The Summit was held in response to a spike in property and violent crimes – including car jackings, burglaries and larceny offences – with police struggling to control a small group of repeat offenders.

Youth Crime

Speaking at the Summit, Victoria Police Commissioner Graham Ashton said he was particularly about the increasingly violent nature of crimes.

Research suggests that youth crime has increased by 7.6% in Victoria, up to 20,380 per year after several years of decline. As to reoffending rate, 13% of youth offenders were involved in five or more crimes within the previous year, and a total of 687 children aged between 10 and 17 had been arrested 11 or more times.

Mr Ashton says police are having trouble containing several groups of “vigilante” youths, which according to him are causing havoc across Melbourne’s western suburbs.

Risk Factors

The forum is looking at ways to deal with risk factors associated with offending, including substance abuse, mental health issues and lack of employment opportunities.

Ashton says the event was about stopping the cycle of crime:

“We’re probably destined to keep… [arresting the same offenders] unless we work out what are the causal factors that are driving it in order to prevent it,” he said.

Ashton believes youth unemployment, obstacles to securing government benefits and a lack of optimism for the future are all contributing to the lure of crime:

“One offender said it was easier to sell drugs than it was to negotiate Centrelink,” he noted.

He quoted another offender as saying, “What is the point of dreaming of getting a good job one day when you can’t even get a job at the local supermarket?”.

Government Approach

Victorian Premier Daniel Andrews appears to be warming to the idea that youth crime cannot be solved by simply “wielding a big stick”:

“An incarceration-only approach is simply an apprenticeship to a life of crime,” Mr Andrews acknowledged. “It costs a lot and it’s not a smart investment.”

He pledged to continue investing in TAFE and other education institutions to give young people a sense of optimism for the future.

The Commissioner for Children and Young People, Liana Buchanan, undertook to review the state’s tough position on youth bail:

“What we know is that locking kids up generally doesn’t work in the long term,” she said.

“Generally it increases the likelihood they’ll reoffend.”

Flinders University Professor Mark Halsey, who recently completed a 10-year prison study, highlighted what we already know – that imprisonment is counterproductive to rehabilitation and only solidifies the cycle of crime. He believes mentoring is an important way of breaking the youth crime cycle – proposing a program whereby former gang members and those who have served time take young people under their wing and teach them the error of their ways, as well as what they can achieve if they put their minds to it.

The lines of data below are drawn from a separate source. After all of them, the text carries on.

O -8.303 -4.793 -4.084
O -9.95 -1.941 -4.086
O -3.319 -1.913 -4.055
O -11.597 0.916 -4.084
O -4.965 0.939 -4.055
In -11.668 -12.444 -3.122
In -8.351 -12.435 -3.094
In -9.999 -9.578 -3.104
In -6.681 -9.566 -3.091
In -11.651 -6.724 -3.107
In -8.33 -6.711 -3.09
In -5.011 -6.701 -3.074
In -13.297 -3.873 -3.106
In -9.979 -3.859 -3.09
In -6.661 -3.844 -3.071
In -3.343 -3.832 -3.059
In -11.625 -1.006 -3.096
In -8.309 -0.99 -3.075
In -4.991 -0.977 -3.057
In -1.674 -0.967 -3.054
In -9.958 1.864 -3.067
In -6.64 1.876 -3.059
In -3.321 1.888 -3.053
O -11.696 -14.362 -2.129
O -6.707 -11.483 -2.093
O -8.356 -8.629 -2.095
O -10.006 -5.777 -2.096
O -3.371 -5.747 -2.064
O -11.654 -2.922 -2.095
O -5.018 -2.894 -2.062
O -6.666 -0.042 -2.063
O -8.357 -14.34 -1.977
O -10.005 -11.482 -1.987
O -11.651 -8.627 -1.989
O -5.022 -8.608 -1.955
O -13.302 -5.776 -1.99
O -6.663 -5.751 -1.959
O -8.312 -2.896 -1.958
O -9.961 -0.046 -1.959
O -1.675 -2.869 -1.931
O -3.319 -0.014 -1.928
Zn -6.684 -11.471 -0.106
Zn -8.33 -8.615 -0.109
Zn -9.977 -5.761 -0.11
Zn -3.342 -5.735 -0.079
Zn -11.624 -2.907 -0.109
Zn -4.988 -2.879 -0.076
Zn -6.636 -0.027 -0.077
Ga -8.371 -14.347 -0.022
Ga -10.012 -11.486 -0.044
Ga -5.026 -8.61 -0.014
Ga -6.671 -5.755 -0.016
Ga -8.318 -2.902 -0.016
Ga -1.683 -2.877 0.012
O -9.98 -15.276 0.243
O -8.403 -12.456 0.156
O -10.049 -9.604 0.157
O -11.696 -6.75 0.158
O -5.06 -6.728 0.188
O -6.706 -3.873 0.186
O -8.354 -1.02 0.187
O -1.715 -0.993 0.224
O -6.625 -9.533 0.288
O -8.27 -6.678 0.284
O -9.917 -3.824 0.284
O -3.281 -3.797 0.313
O -11.568 -0.969 0.288
O -4.926 -0.941 0.313
O -6.69 -5.765 2.145
O -8.337 -2.913 2.146
O -8.254 -8.57 2.243
O -9.901 -5.718 2.243
O -4.912 -2.836 2.269
Ga -6.644 -9.547 2.442
Ga -8.288 -6.689 2.443
Ga -9.934 -3.838 2.445
Zn -8.329 -12.428 2.505
Zn -4.984 -6.684 2.537
Zn -6.629 -3.829 2.537
Ga -3.302 -3.81 2.476
O -8.297 -6.693 4.386
In -6.629 -5.731 5.518
O -6.657 -7.654 6.505
Zn -6.627 -7.639 8.484

Si 15.372 30.717 9.789
Si 9.606 3.84 10.95
Si 1.934 11.514 10.885
Si 9.63 11.511 10.945
Si 13.457 11.603 10.931
Si 9.606 15.399 10.949
Si 1.922 26.921 10.885
Si 9.609 26.922 10.885
Si 1.922 3.843 10.952
Si 5.764 3.847 10.955
Si 13.452 3.841 10.952
Si 5.769 11.577 10.962
Si 1.925 15.389 10.952
Si 1.922 19.218 11.002
Si 9.608 19.222 11.001
Si 1.922 23.047 10.954
Si 9.609 23.049 10.953
Si 5.765 26.85 10.957
Si 13.453 26.85 10.957
Si 5.766 15.421 11.076
Si 13.455 15.442 11.062
Si 5.765 23.007 11.071
Si 13.453 23.008 11.071
Si 1.92 7.767 11.224
Si 5.761 7.806 11.245
Si 9.596 7.765 11.226
Si 13.449 7.768 11.21
Si 5.764 19.217 11.167
Si 13.452 19.221 11.167
Si 1.922 30.67 11.225
Si 5.765 30.653 11.234
Si 9.609 30.669 11.225
Si 13.452 30.652 11.235
Si 1.933 13.418 12.184
Si 9.574 13.444 12.196
Si 1.922 25.019 12.186
Si 9.609 25.02 12.186
Si 5.779 13.465 12.344
Si 13.468 13.488 12.325
Si 1.923 17.275 12.308
Si 9.603 17.281 12.308
Si 1.922 21.161 12.308
Si 9.608 21.163 12.308
Si 5.765 24.962 12.341
Si 13.453 24.962 12.342
Si 1.921 1.991 12.424
Si 5.764 1.986 12.421
Si 9.607 1.99 12.424
Si 13.452 1.985 12.423
Si 1.921 5.696 12.423
Si 5.762 5.711 12.417
Si 9.6 5.692 12.419
Si 13.452 5.699 12.421
Si 1.917 9.844 12.527
Si 13.461 9.855 12.505
Si 5.765 17.273 12.545
Si 13.453 17.278 12.548
Si 5.765 21.162 12.546
Si 13.453 21.164 12.548
Si 1.922 28.591 12.524
Si 5.765 28.563 12.547
Si 9.609 28.591 12.524
Si 13.453 28.563 12.548
Si 9.447 9.793 12.609
Si 5.815 9.89 12.562
Si 11.443 10.724 13.363
Si 11.478 13.19 13.544
Si 3.844 2.632 13.631
Si 7.683 2.63 13.631
Si 11.53 2.632 13.63
Si 15.373 2.63 13.632
Si -0.001 5.056 13.63
Si 3.846 5.058 13.63
Si 7.678 5.056 13.629
Si 11.527 5.058 13.624
Si 0.056 13.141 13.575
Si 3.801 13.121 13.581
Si 7.733 13.092 13.608
Si 0.052 25.305 13.583
Si 3.792 25.305 13.583
Si 7.739 25.306 13.582
Si 11.479 25.306 13.583
Si 0.006 10.645 13.724
Si 3.84 10.611 13.721
Si 0.019 27.808 13.735
Si 3.824 27.808 13.735
Si 7.706 27.809 13.735
Si 11.511 27.809 13.735
Si 0.106 17.182 13.8
Si 3.74 17.178 13.801
Si 7.788 17.18 13.802
Si 11.423 17.187 13.797
Si 0.104 21.257 13.801
Si 3.739 21.256 13.801
Si 7.79 21.258 13.801
Si 11.426 21.259 13.8
Si 7.648 10.543 14.003
Si 0.706 15.07 14.903
Si 3.148 15.058 14.899
Si 8.359 15.053 14.891
Si 10.801 15.087 14.914
Si 0.702 23.371 14.904
Si 3.142 23.371 14.904
Si 8.388 23.372 14.904
Si 10.828 23.373 14.904
Si 0.707 19.219 14.978
Si 3.139 19.216 14.977
Si 8.389 19.219 14.977
Si 10.821 19.223 14.978
Cl -0.001 1.917 15.565
Cl 3.843 1.917 15.564
Cl 7.685 1.915 15.564
Cl 11.53 1.922 15.565
Cl 3.841 5.77 15.564
Cl 7.685 5.769 15.564
Cl 11.529 5.782 15.556
Cl 15.371 5.774 15.563
Cl 3.836 9.928 15.674
Cl 15.323 9.947 15.668
Cl 0.018 28.5 15.68
Cl 3.826 28.499 15.68
Cl 7.705 28.5 15.68
Cl 11.513 28.501 15.68
Cl 0.042 15.087 16.855
Cl 3.797 15.088 16.857
Cl 7.714 15.102 16.854
Cl 11.475 15.097 16.861
Cl 0.035 19.217 16.927
Cl 3.809 19.218 16.927
Cl 7.72 19.222 16.928
Cl 11.495 19.219 16.927
Cl 0.043 23.347 16.858
Cl 3.801 23.346 16.858
Cl 7.729 23.348 16.858
Cl 11.487 23.347 16.858

A slab (Cl26H64Si204), relaxed in r2SCAN+rVV10 with the first 128 atoms held:
294
Lattice="15.3748 0 0 0 30.7495 0 0 0 25" pbc="T T F"
H 1.922 0.789 6
H 5.766 0.789 6
H 9.609 0.789 6
H 13.453 0.789 6
H 1.922 3.055 6
H 5.766 3.055 6
H 9.609 3.055 6
H 13.453 3.055 6
H 1.922 4.633 6
H 5.766 4.633 6
H 9.609 4.633 6
H 13.453 4.633 6
H 1.922 6.899 6
H 5.766 6.899 6
H 9.609 6.899 6
H 13.453 6.899 6
H 1.922 8.476 6
H 5.766 8.476 6
H 9.609 8.476 6
H 13.453 8.476 6
H 1.922 10.742 6
H 5.766 10.742 6
H 9.609 10.742 6
H 13.453 10.742 6
H 1.922 12.32 6
H 5.766 12.32 6
H 9.609 12.32 6
H 13.453 12.32 6
H 1.922 14.586 6
H 5.766 14.586 6
H 9.609 14.586 6
H 13.453 14.586 6
H 1.922 16.164 6
H 5.766 16.164 6
H 9.609 16.164 6
H 13.453 16.164 6
H 1.922 18.43 6
H 5.766 18.43 6
H 9.609 18.43 6
H 13.453 18.43 6
H 1.922 20.007 6
H 5.766 20.007 6
H 9.609 20.007 6
H 13.453 20.007 6
H 1.922 22.273 6
H 5.766 22.273 6
H 9.609 22.273 6
H 13.453 22.273 6
H 1.922 23.851 6
H 5.766 23.851 6
H 9.609 23.851 6
H 13.453 23.851 6
H 1.922 26.117 6
H 5.766 26.117 6
H 9.609 26.117 6
H 13.453 26.117 6
H 1.922 27.695 6
H 5.766 27.695 6
H 9.609 27.695 6
H 13.453 27.695 6
H 1.922 29.961 6
H 5.766 29.961 6
H 9.609 29.961 6
H 13.453 29.961 6
Si 1.922 1.922 6.968
Si 5.766 1.922 6.968
Si 9.609 1.922 6.968
Si 13.453 1.922 6.968
Si 1.922 5.766 6.968
Si 5.766 5.766 6.968
Si 9.609 5.766 6.968
Si 13.453 5.766 6.968
Si 1.922 9.609 6.968
Si 5.766 9.609 6.968
Si 9.609 9.609 6.968
Si 13.453 9.609 6.968
Si 1.922 13.453 6.968
Si 5.766 13.453 6.968
Si 9.609 13.453 6.968
Si 13.453 13.453 6.968
Si 1.922 17.297 6.968
Si 5.766 17.297 6.968
Si 9.609 17.297 6.968
Si 13.453 17.297 6.968
Si 1.922 21.14 6.968
Si 5.766 21.14 6.968
Si 9.609 21.14 6.968
Si 13.453 21.14 6.968
Si 1.922 24.984 6.968
Si 5.766 24.984 6.968
Si 9.609 24.984 6.968
Si 13.453 24.984 6.968
Si 1.922 28.828 6.968
Si 5.766 28.828 6.968
Si 9.609 28.828 6.968
Si 13.453 28.828 6.968
Si 0 1.922 8.327
Si 3.844 1.922 8.327
Si 7.687 1.922 8.327
Si 11.531 1.922 8.327
Si 0 5.766 8.327
Si 3.844 5.766 8.327
Si 7.687 5.766 8.327
Si 11.531 5.766 8.327
Si 0 9.609 8.327
Si 3.844 9.609 8.327
Si 7.687 9.609 8.327
Si 11.531 9.609 8.327
Si 0 13.453 8.327
Si 3.844 13.453 8.327
Si 7.687 13.453 8.327
Si 11.531 13.453 8.327
Si 0 17.297 8.327
Si 3.844 17.297 8.327
Si 7.687 17.297 8.327
Si 11.531 17.297 8.327
Si 0 21.14 8.327
Si 3.844 21.14 8.327
Si 7.687 21.14 8.327
Si 11.531 21.14 8.327
Si 0 24.984 8.327
Si 3.844 24.984 8.327
Si 7.687 24.984 8.327
Si 11.531 24.984 8.327
Si 0 28.828 8.327
Si 3.844 28.828 8.327
Si 7.687 28.828 8.327
Si 11.531 28.828 8.327
Si -0.001 3.844 9.632
Si 3.843 3.844 9.632
Si 7.688 3.844 9.632
Si 11.533 3.844 9.632
Si 3.842 11.528 9.612
Si 7.682 11.529 9.622
Si 11.536 11.52 9.64
Si 15.347 11.53 9.615
Si 3.86 26.909 9.619
Si 7.671 26.909 9.619
Si 11.548 26.909 9.619
Si 15.359 26.909 9.619
Si 3.864 15.382 9.666
Si 7.665 15.382 9.667
Si 11.561 15.383 9.668
Si 15.347 15.381 9.668
Si 3.876 19.218 9.709
Si 7.656 19.218 9.708
Si 11.565 19.219 9.707
Si 15.342 19.218 9.708
Si 3.868 23.056 9.669
Si 7.663 23.056 9.669
Si 11.556 23.056 9.669
Si 15.351 23.056 9.669
Si 3.842 7.717 9.783
Si 7.699 7.72 9.788
Si 11.544 7.717 9.789
Si 15.369 7.721 9.791
Si 3.845 30.717 9.789
Si 7.686 30.717 9.789
Si 11.534 30.717 9.788
Si 15.373 30.717 9.789
Si 1.91 11.514 10.884
Si 9.59 11.513 10.945
Si 5.763 11.601 10.932
Si 9.613 15.399 10.949
Si 1.922 26.921 10.885
Si 9.609 26.921 10.885
Si 1.921 3.843 10.952
Si 5.766 3.841 10.952
Si 9.611 3.842 10.952
Si 13.453 3.847 10.955
Si 13.45 11.577 10.962
Si 1.919 15.389 10.952
Si 1.922 19.218 11.002
Si 9.611 19.221 11.001
Si 1.922 23.047 10.954
Si 9.61 23.049 10.953
Si 5.766 26.85 10.957
Si 13.453 26.85 10.957
Si 5.764 15.441 11.062
Si 13.453 15.42 11.076
Si 5.766 23.008 11.071
Si 13.453 23.007 11.071
Si 1.924 7.767 11.223
Si 5.77 7.767 11.212
Si 9.622 7.766 11.228
Si 13.457 7.807 11.245
Si 5.767 19.22 11.167
Si 13.454 19.217 11.167
Si 1.922 30.67 11.225
Si 5.765 30.651 11.233
Si 9.61 30.669 11.224
Si 13.453 30.653 11.234
Si 1.912 13.417 12.183
Si 9.646 13.445 12.197
Si 1.922 25.019 12.186
Si 9.61 25.019 12.186
Si 5.753 13.486 12.324
Si 13.439 13.465 12.343
Si 1.921 17.275 12.307
Si 9.615 17.281 12.308
Si 1.922 21.16 12.308
Si 9.611 21.163 12.308
Si 5.766 24.962 12.342
Si 13.453 24.962 12.341
Si 1.922 1.991 12.424
Si 5.765 1.983 12.421
Si 9.612 1.99 12.423
Si 13.454 1.986 12.421
Si 1.921 5.696 12.422
Si 5.766 5.698 12.423
Si 9.613 5.693 12.424
Si 13.454 5.711 12.417
Si 1.927 9.844 12.526
Si 5.76 9.854 12.505
Si 5.766 17.277 12.548
Si 13.453 17.272 12.545
Si 5.766 21.163 12.548
Si 13.454 21.161 12.546
Si 1.922 28.591 12.524
Si 5.766 28.562 12.547
Si 9.61 28.591 12.524
Si 13.453 28.563 12.547
Si 9.774 9.797 12.606
Si 13.403 9.891 12.562
Si 7.777 10.721 13.37
Si 7.742 13.186 13.543
Si -0.001 2.632 13.631
Si 3.846 2.63 13.632
Si 7.687 2.626 13.627
Si 11.535 2.631 13.632
Si 3.843 5.056 13.63
Si 7.688 5.052 13.63
Si 11.538 5.057 13.63
Si 15.371 5.059 13.629
Si 0.044 13.121 13.58
Si 3.789 13.139 13.575
Si 11.486 13.089 13.607
Si 0.052 25.305 13.583
Si 3.792 25.305 13.583
Si 7.74 25.305 13.583
Si 11.48 25.305 13.582
Si 0.004 10.611 13.721
Si 3.84 10.643 13.724
Si 0.019 27.808 13.735
Si 3.824 27.808 13.735
Si 7.707 27.808 13.735
Si 11.512 27.808 13.735
Si 0.104 17.177 13.8
Si 3.738 17.181 13.799
Si 7.796 17.185 13.798
Si 11.43 17.179 13.803
Si 0.105 21.255 13.801
Si 3.739 21.256 13.801
Si 7.793 21.258 13.8
Si 11.428 21.257 13.801
Si 11.571 10.541 14.006
Si 0.697 15.057 14.898
Si 3.138 15.068 14.902
Si 8.418 15.084 14.914
Si 10.86 15.051 14.891
Si 0.701 23.37 14.904
Si 3.142 23.371 14.904
Si 8.39 23.372 14.904
Si 10.831 23.372 14.904
Si 0.705 19.216 14.977
Si 3.137 19.219 14.977
Si 8.398 19.221 14.978
Si 10.83 19.218 14.977
Cl 0.001 1.917 15.564
Cl 3.846 1.916 15.565
Cl 7.687 1.915 15.562
Cl 11.531 1.914 15.565
Cl 7.675 5.746 15.573
Cl 0.001 5.771 15.564
Cl 3.841 5.773 15.563
Cl 11.531 5.775 15.563
Cl 0.011 9.928 15.674
Cl 3.898 9.943 15.667
Cl 0.018 28.5 15.68
Cl 3.826 28.5 15.68
Cl 7.705 28.5 15.68
Cl 11.513 28.5 15.68
Cl 0.047 15.087 16.855
Cl 3.803 15.086 16.854
Cl 7.744 15.095 16.862
Cl 11.505 15.099 16.854
Cl 0.035 19.217 16.927
Cl 3.81 19.217 16.927
Cl 7.722 19.219 16.926
Cl 11.5 19.221 16.927
Cl 0.043 23.346 16.858
Cl 3.801 23.347 16.858
Cl 7.731 23.347 16.858
Cl 11.489 23.348 16.858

Mr Halsey highlights the link between a dysfunctional home environment and offending, saying that some children are drawn to criminal groups due to a yearning for recognition:

“It’s internalised hurt, confusion, shame, [and] alienation being manifested as externalised violence and mayhem on the streets,” he said, adding that many children join gangs for a “sense of belonging and identity”.

Many hope these recommendations for reform will be acted upon by the Victorian state government and beyond.